* Problem requirements *
The answer must be an exact reproduction of the lines from the start of the records below through the line containing "strain derivative of the migration barrier for biaxial", and nothing more.

==================================================

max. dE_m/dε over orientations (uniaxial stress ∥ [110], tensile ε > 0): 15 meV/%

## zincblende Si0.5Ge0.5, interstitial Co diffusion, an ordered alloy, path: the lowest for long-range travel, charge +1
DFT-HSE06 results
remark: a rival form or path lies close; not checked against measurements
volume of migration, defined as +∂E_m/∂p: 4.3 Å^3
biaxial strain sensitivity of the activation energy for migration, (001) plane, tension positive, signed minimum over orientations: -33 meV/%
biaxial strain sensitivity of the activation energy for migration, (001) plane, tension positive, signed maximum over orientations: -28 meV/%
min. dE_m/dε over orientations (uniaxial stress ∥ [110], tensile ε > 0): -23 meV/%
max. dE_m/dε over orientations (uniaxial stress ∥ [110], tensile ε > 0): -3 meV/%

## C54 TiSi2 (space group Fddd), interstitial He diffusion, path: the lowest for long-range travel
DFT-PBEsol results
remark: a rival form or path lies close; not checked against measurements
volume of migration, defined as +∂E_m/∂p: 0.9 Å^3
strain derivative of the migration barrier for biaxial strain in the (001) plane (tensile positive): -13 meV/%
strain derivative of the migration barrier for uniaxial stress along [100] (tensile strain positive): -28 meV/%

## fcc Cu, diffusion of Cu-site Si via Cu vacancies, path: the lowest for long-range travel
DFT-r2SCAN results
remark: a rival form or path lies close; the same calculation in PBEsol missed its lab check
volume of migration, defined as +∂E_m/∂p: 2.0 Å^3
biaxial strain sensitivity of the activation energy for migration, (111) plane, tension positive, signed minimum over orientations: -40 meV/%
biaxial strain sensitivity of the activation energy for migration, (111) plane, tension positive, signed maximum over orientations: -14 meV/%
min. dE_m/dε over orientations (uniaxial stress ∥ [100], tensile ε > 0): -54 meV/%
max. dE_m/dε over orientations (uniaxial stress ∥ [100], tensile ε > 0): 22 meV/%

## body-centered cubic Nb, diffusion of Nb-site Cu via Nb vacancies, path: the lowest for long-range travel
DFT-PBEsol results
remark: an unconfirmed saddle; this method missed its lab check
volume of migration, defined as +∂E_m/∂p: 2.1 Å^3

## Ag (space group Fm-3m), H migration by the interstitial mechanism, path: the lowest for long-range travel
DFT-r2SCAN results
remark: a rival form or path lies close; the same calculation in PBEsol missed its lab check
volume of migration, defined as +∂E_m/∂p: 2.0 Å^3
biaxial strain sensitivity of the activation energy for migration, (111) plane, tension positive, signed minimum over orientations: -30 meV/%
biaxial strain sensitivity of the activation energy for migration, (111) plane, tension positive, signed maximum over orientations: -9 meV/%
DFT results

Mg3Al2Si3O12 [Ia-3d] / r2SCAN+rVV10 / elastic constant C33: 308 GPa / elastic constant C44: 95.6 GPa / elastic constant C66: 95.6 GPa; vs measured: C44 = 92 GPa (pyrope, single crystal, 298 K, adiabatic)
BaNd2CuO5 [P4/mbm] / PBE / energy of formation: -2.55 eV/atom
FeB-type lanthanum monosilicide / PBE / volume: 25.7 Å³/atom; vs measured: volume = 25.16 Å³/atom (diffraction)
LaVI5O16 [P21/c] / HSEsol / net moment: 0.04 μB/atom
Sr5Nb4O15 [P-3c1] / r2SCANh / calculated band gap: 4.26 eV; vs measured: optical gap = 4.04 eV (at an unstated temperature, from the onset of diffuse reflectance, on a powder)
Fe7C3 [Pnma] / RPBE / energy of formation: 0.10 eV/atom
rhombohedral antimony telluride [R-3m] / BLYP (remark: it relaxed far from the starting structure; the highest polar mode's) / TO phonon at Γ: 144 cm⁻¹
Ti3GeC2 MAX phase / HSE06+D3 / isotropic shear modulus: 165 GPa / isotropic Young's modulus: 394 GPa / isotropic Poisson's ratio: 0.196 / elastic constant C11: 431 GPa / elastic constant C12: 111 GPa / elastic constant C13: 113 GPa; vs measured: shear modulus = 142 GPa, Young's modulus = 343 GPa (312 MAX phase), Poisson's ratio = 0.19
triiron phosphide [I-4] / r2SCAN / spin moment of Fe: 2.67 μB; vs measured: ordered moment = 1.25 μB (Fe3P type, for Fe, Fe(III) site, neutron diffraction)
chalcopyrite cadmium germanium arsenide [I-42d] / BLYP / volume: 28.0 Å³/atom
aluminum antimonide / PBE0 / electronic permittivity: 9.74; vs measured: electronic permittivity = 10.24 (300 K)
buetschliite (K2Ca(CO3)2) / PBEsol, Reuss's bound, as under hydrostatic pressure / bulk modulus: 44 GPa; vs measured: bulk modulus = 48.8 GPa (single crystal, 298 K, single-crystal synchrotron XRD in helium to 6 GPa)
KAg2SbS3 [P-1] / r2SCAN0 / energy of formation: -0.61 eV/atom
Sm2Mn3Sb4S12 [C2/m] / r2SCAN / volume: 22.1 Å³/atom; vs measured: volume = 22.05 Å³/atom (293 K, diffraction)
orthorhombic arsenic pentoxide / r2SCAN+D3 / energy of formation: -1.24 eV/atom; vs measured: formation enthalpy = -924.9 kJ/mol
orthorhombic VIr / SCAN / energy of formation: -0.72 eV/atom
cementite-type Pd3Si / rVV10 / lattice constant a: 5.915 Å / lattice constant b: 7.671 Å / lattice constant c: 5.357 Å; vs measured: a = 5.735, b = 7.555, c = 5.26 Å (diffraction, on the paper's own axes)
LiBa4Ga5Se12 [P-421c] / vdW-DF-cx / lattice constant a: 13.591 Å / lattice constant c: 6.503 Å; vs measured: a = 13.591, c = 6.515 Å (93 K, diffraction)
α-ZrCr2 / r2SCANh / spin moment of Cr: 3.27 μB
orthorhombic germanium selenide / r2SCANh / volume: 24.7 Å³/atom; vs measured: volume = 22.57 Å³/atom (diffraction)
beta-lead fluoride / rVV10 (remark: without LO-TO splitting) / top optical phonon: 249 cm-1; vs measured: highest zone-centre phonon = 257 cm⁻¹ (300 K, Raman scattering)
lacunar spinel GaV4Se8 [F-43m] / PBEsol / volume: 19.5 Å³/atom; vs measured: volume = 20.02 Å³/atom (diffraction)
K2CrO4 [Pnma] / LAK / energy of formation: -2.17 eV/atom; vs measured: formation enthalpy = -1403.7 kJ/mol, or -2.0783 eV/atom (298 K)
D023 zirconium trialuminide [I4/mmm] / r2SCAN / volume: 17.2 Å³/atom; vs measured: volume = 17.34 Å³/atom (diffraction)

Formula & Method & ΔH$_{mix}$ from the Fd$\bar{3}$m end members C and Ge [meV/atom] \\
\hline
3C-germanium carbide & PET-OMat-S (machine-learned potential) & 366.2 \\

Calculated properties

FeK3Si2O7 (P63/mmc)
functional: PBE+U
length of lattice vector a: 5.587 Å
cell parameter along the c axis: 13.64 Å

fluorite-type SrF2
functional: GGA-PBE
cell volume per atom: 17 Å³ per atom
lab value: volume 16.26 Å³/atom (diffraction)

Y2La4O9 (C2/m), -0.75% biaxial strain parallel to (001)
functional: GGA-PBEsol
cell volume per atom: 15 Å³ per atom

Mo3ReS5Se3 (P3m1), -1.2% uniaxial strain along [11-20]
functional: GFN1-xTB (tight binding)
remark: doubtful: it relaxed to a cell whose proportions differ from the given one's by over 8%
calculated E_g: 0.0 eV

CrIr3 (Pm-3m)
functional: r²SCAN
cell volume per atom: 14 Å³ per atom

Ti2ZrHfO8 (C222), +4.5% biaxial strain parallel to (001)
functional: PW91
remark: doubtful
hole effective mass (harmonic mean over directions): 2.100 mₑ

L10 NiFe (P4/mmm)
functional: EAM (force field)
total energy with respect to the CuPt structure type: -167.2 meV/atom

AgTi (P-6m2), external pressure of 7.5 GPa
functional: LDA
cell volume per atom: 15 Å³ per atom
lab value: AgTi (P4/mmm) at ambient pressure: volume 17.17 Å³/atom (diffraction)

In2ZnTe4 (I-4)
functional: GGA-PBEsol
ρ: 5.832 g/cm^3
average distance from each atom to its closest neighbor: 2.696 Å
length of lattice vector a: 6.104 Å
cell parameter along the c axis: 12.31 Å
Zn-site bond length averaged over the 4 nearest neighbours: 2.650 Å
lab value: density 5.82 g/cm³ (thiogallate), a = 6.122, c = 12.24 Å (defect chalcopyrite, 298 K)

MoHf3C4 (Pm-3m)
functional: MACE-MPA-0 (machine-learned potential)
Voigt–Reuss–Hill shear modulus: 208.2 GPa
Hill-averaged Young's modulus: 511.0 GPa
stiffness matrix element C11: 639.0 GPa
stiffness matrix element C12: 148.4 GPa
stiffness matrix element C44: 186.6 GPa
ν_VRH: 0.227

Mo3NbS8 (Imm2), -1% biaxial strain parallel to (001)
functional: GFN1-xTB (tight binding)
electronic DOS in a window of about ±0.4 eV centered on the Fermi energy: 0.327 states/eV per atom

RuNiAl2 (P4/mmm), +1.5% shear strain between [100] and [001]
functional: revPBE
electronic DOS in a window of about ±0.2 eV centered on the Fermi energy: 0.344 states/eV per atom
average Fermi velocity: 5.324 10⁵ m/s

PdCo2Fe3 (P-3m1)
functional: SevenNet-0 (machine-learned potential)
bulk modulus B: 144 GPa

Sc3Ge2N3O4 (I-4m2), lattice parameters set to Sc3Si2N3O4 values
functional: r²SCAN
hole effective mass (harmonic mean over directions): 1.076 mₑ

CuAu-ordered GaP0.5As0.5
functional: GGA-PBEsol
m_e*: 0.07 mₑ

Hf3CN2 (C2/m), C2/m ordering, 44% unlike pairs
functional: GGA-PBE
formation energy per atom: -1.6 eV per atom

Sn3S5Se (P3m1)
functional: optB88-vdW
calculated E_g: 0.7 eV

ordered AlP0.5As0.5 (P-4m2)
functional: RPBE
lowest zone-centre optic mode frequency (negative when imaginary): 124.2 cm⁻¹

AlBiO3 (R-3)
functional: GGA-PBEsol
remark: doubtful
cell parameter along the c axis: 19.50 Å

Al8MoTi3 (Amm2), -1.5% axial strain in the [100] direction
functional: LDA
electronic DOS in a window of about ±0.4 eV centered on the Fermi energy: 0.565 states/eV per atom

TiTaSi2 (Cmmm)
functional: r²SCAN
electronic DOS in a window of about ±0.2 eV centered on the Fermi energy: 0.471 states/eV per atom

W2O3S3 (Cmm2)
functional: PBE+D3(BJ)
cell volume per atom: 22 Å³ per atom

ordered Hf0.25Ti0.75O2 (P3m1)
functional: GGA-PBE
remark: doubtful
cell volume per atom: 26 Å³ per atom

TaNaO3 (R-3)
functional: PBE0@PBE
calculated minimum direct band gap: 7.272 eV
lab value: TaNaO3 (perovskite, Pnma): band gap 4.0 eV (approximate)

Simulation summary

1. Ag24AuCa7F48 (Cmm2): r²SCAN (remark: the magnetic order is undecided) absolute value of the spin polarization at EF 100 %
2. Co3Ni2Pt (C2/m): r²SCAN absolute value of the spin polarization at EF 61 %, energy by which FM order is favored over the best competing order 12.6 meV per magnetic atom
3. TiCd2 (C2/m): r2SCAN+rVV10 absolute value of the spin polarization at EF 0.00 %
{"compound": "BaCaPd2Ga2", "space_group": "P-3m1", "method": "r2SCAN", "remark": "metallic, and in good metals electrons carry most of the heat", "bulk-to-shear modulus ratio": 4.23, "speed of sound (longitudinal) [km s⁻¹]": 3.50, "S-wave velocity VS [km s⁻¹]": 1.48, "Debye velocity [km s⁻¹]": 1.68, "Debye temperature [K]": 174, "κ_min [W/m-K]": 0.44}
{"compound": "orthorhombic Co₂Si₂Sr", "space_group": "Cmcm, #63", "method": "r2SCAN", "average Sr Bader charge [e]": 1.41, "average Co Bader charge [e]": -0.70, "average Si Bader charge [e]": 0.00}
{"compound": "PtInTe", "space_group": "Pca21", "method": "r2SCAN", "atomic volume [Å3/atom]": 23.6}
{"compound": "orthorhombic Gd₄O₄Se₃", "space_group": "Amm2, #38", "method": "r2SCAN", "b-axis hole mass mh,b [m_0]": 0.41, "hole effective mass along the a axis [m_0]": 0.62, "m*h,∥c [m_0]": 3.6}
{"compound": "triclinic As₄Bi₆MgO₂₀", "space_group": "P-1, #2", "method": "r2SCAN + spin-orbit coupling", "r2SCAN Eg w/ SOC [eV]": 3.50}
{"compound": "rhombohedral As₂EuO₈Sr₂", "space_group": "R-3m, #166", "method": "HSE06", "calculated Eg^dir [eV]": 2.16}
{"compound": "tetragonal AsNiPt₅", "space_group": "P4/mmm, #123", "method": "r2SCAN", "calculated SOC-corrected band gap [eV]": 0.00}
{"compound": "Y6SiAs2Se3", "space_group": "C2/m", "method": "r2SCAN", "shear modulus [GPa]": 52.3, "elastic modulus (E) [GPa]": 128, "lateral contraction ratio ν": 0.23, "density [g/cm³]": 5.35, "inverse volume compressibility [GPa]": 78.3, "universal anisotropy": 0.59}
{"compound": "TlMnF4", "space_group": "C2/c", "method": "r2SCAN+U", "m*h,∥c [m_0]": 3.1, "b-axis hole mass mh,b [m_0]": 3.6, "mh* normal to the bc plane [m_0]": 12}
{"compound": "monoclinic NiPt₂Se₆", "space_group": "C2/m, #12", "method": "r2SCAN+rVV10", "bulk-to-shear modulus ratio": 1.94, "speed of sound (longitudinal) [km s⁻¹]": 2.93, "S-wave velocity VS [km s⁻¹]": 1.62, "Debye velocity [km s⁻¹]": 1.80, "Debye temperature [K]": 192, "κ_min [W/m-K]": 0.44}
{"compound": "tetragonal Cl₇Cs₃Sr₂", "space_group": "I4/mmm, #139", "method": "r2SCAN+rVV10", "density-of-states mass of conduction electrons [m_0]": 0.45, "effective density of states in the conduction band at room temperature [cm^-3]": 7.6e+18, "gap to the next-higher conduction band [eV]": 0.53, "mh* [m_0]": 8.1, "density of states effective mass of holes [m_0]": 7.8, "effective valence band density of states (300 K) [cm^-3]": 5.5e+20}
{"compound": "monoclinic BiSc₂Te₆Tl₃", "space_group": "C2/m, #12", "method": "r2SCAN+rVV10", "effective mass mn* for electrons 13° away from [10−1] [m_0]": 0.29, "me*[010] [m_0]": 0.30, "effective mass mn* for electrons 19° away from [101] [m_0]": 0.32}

==================================================

* Written response *
max. dE_m/dε over orientations (uniaxial stress ∥ [110], tensile ε > 0): 15 meV/%

## zincblende Si0.5Ge0.5, interstitial Co diffusion, an ordered alloy, path: the lowest for long-range travel, charge +1
DFT-HSE06 results
remark: a rival form or path lies close; not checked against measurements
volume of migration, defined as +∂E_m/∂p: 4.3 Å^3
biaxial strain sensitivity of the activation energy for migration, (001) plane, tension positive, signed minimum over orientations: -33 meV/%
biaxial strain sensitivity of the activation energy for migration, (001) plane, tension positive, signed maximum over orientations: -28 meV/%
min. dE_m/dε over orientations (uniaxial stress ∥ [110], tensile ε > 0): -23 meV/%
max. dE_m/dε over orientations (uniaxial stress ∥ [110], tensile ε > 0): -3 meV/%

## C54 TiSi2 (space group Fddd), interstitial He diffusion, path: the lowest for long-range travel
DFT-PBEsol results
remark: a rival form or path lies close; not checked against measurements
volume of migration, defined as +∂E_m/∂p: 0.9 Å^3
strain derivative of the migration barrier for biaxial strain in the (001) plane (tensile positive): -13 meV/%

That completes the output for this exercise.